§ WORK INSTRUCTIONS:
- 1) Using the API reference for `opt_dtype()`, answer the following.
(a) Which parameter takes an optional time zone string for datetime parsing?
(b) What happens to columns containing only null values if `allow_null` is True?
(c) In the expected output, what data type is shown for 'col_float'?
- 2) List every parameter of type `bool` that appears in the parameter table of the API reference for `opt_dtype()`.

§ PAGE EXCERPT:
`fsspec_utils.utils.polars` API Reference¶

`opt_dtype()`¶

Optimize data types of a Polars DataFrame for performance and memory efficiency.

This function analyzes each column and converts it to the most appropriate data type based on content, handling string-to-type conversions and numeric type downcasting.

Parameters:

Name	Type	Description
`df`	`polars.DataFrame`	The input Polars DataFrame to optimize.
`include`	`list[str]` or `None`	Optional list of column names to include in the optimization process. If None, all columns are considered.
`exclude`	`list[str]` or `None`	Optional list of column names to exclude from the optimization process.
`time_zone`	`str` or `None`	Optional time zone string for datetime parsing.
`shrink_numerics`	`bool`	If True, numeric columns will be downcasted to smaller data types if possible without losing precision.
`allow_unsigned`	`bool`	If True, unsigned integer types will be considered for numeric column optimization.
`allow_null`	`bool`	If True, columns containing only null values will be cast to the Null type.
`strict`	`bool`	If True, an error will be raised if any column cannot be optimized (e.g., due to type inference issues).

Example:

import polars as pl
from fsspec_utils.utils.polars import opt_dtype

df = pl.DataFrame({
    "col_int": ["1", "2", "3"],
    "col_float": ["1.1", "2.2", "3.3"],
    "col_bool": ["True", "False", "True"],
    "col_date": ["2023-01-01", "2023-01-02", "2023-01-03"],
    "col_str": ["a", "b", "c"],
    "col_null": [None, None, None]
})
optimized_df = opt_dtype(df, shrink_numerics=True)
print(optimized_df.schema)
# Expected output similar to:
# Schema({
#     'col_int': Int8,
#     'col_float': Float32,
#     'col_bool': Boolean,
#     'col_date': Date,
#     'col_str': Utf8,
#     'col_null': Null
# })

§ DATA SECTION:
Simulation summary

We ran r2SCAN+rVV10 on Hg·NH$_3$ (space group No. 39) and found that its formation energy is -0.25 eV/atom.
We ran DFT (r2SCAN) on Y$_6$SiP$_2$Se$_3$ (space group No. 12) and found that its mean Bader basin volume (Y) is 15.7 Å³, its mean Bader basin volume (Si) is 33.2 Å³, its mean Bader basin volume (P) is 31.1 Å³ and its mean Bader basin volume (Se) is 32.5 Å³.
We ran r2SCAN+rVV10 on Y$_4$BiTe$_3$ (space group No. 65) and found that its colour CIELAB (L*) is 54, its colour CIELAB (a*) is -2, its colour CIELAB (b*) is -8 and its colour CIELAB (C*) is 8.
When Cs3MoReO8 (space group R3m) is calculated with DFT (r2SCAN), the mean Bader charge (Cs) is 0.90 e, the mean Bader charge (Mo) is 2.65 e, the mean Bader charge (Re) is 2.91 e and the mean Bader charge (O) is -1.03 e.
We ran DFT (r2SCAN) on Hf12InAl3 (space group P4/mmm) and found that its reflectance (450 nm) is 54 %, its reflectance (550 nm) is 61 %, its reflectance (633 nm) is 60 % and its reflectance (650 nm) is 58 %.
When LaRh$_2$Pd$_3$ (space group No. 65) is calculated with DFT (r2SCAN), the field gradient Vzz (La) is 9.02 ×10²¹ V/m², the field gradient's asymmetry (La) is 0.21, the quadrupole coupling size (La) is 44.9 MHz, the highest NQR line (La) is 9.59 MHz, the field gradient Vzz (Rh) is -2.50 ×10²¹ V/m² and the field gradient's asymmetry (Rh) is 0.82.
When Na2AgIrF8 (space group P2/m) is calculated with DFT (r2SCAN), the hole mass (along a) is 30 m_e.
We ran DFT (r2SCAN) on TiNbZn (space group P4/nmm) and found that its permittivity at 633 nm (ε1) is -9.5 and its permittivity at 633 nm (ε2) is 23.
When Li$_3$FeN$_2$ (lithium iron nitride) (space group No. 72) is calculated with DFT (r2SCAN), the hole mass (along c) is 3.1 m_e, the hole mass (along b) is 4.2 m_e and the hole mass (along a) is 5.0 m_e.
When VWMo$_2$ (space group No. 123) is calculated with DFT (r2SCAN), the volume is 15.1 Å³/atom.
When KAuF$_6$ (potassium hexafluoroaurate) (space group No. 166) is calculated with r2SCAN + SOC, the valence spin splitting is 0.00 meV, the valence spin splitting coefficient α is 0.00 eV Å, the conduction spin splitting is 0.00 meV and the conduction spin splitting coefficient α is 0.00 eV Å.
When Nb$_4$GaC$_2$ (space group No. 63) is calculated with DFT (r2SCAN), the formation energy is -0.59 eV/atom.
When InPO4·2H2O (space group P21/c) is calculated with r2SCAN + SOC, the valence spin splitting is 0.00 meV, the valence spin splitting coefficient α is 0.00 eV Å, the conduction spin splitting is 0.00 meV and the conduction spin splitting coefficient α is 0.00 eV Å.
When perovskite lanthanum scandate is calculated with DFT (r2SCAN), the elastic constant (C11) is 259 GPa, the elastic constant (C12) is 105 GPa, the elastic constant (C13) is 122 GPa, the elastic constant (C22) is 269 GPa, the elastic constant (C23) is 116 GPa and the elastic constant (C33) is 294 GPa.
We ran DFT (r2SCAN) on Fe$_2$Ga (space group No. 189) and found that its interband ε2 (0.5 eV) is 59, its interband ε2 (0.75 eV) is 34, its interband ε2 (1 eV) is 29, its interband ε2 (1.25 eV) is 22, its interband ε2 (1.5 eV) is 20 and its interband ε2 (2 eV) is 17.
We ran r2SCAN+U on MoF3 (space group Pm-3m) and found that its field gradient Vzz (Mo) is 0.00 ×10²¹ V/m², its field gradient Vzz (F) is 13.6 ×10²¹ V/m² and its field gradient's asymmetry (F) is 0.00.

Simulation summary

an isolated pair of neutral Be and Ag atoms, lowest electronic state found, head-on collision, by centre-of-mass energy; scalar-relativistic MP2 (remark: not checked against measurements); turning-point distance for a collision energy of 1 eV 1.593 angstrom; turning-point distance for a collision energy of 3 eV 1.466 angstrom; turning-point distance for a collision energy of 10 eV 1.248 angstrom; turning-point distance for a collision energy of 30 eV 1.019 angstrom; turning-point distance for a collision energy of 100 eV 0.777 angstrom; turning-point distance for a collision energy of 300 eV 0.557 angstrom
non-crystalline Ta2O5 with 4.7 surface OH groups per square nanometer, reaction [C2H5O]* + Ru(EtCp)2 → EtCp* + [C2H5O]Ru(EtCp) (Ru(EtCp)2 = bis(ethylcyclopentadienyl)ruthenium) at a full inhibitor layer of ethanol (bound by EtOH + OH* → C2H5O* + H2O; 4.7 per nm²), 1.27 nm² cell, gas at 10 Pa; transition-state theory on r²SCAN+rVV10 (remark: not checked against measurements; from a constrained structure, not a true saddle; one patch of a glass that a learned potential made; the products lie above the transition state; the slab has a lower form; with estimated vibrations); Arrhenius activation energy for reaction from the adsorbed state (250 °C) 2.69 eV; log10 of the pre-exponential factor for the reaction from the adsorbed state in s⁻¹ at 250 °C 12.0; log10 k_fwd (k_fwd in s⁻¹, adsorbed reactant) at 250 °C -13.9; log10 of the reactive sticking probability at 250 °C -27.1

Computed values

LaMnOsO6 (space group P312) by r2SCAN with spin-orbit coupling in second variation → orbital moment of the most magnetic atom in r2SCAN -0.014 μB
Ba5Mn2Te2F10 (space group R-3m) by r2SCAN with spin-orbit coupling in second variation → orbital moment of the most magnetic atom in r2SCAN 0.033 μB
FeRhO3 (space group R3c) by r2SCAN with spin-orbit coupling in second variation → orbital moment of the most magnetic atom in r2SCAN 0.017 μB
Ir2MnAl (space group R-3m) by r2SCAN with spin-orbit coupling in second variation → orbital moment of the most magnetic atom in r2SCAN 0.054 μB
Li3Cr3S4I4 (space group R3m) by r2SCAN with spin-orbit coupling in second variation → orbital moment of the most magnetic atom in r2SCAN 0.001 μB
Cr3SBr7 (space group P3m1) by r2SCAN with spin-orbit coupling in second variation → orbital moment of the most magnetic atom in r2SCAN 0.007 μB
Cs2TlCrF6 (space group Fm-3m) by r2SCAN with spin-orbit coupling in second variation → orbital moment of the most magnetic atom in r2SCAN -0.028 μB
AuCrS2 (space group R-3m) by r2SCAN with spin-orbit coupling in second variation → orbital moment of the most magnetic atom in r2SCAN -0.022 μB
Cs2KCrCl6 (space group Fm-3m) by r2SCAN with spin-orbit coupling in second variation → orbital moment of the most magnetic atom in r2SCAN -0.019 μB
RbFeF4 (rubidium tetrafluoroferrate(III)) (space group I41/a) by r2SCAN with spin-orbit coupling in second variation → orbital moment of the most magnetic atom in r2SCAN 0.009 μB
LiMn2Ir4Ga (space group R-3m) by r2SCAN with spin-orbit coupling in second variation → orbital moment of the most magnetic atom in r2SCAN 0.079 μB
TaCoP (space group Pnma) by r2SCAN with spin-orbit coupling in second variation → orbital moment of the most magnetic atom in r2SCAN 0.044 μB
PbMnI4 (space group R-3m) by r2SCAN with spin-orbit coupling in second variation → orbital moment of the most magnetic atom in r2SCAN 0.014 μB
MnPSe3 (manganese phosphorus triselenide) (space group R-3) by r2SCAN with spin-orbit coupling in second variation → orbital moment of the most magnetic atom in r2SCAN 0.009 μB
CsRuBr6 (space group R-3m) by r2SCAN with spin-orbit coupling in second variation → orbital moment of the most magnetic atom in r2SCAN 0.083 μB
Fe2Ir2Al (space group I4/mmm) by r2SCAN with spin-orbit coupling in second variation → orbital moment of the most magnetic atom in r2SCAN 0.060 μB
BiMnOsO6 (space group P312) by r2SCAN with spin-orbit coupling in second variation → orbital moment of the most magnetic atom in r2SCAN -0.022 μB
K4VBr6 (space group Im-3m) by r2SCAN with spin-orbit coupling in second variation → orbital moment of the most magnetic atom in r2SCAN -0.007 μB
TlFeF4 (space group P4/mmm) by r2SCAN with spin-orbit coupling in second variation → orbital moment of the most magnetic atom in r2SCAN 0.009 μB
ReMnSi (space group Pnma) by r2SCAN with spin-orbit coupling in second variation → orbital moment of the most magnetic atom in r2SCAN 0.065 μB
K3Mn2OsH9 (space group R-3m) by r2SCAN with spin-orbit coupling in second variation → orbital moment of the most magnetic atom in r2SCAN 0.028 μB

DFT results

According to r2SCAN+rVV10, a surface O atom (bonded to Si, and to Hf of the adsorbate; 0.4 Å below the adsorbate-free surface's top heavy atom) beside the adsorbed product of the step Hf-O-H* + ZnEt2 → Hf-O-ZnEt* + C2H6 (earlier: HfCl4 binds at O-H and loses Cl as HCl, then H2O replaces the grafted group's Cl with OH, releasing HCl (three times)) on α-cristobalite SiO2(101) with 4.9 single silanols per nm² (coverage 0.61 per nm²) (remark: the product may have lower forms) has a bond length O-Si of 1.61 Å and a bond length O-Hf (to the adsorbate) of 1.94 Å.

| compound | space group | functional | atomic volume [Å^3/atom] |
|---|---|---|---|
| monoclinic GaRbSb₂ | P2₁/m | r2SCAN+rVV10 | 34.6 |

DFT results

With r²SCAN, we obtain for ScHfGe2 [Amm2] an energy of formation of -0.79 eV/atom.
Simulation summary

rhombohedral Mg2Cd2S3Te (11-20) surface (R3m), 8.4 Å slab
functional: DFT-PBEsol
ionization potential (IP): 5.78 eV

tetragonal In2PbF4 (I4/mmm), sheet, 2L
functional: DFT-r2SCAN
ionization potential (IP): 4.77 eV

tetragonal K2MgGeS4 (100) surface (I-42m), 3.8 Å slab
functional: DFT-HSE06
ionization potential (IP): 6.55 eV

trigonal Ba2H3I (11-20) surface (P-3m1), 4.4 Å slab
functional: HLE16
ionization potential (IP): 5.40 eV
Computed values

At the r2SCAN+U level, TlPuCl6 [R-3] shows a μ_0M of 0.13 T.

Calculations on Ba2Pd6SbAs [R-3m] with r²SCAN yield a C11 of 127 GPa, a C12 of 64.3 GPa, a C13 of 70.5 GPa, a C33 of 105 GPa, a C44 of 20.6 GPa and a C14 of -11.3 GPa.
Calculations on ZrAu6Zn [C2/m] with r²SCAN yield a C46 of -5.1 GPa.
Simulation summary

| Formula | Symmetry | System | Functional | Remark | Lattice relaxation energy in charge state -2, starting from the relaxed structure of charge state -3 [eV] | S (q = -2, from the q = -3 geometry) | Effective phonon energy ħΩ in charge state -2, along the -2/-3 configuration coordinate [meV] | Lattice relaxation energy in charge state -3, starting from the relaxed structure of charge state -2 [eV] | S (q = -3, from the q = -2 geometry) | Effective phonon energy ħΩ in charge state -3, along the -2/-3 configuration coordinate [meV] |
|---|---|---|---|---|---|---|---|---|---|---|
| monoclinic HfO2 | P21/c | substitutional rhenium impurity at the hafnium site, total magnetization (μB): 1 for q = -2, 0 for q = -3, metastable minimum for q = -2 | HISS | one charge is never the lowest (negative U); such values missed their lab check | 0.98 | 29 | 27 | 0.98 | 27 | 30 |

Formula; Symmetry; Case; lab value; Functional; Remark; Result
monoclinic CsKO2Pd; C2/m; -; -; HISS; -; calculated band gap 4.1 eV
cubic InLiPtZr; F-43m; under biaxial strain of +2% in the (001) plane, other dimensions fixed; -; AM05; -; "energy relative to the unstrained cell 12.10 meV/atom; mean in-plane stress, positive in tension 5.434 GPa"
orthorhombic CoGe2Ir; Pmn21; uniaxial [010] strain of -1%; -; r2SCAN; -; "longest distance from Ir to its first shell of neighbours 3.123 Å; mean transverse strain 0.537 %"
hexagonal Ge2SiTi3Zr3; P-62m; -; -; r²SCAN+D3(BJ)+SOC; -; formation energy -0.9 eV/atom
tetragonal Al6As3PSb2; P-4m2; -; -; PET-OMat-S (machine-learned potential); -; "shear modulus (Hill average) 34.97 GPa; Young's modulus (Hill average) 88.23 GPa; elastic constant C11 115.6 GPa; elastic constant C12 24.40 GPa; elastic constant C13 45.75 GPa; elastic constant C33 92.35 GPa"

§ TASK ANSWERS:
- 1)
(a) `time_zone`
(b) They are cast to the Null type.
(c) Float32

- 2)
`shrink_numerics`
`allow_unsigned`
`allow_null`
`strict`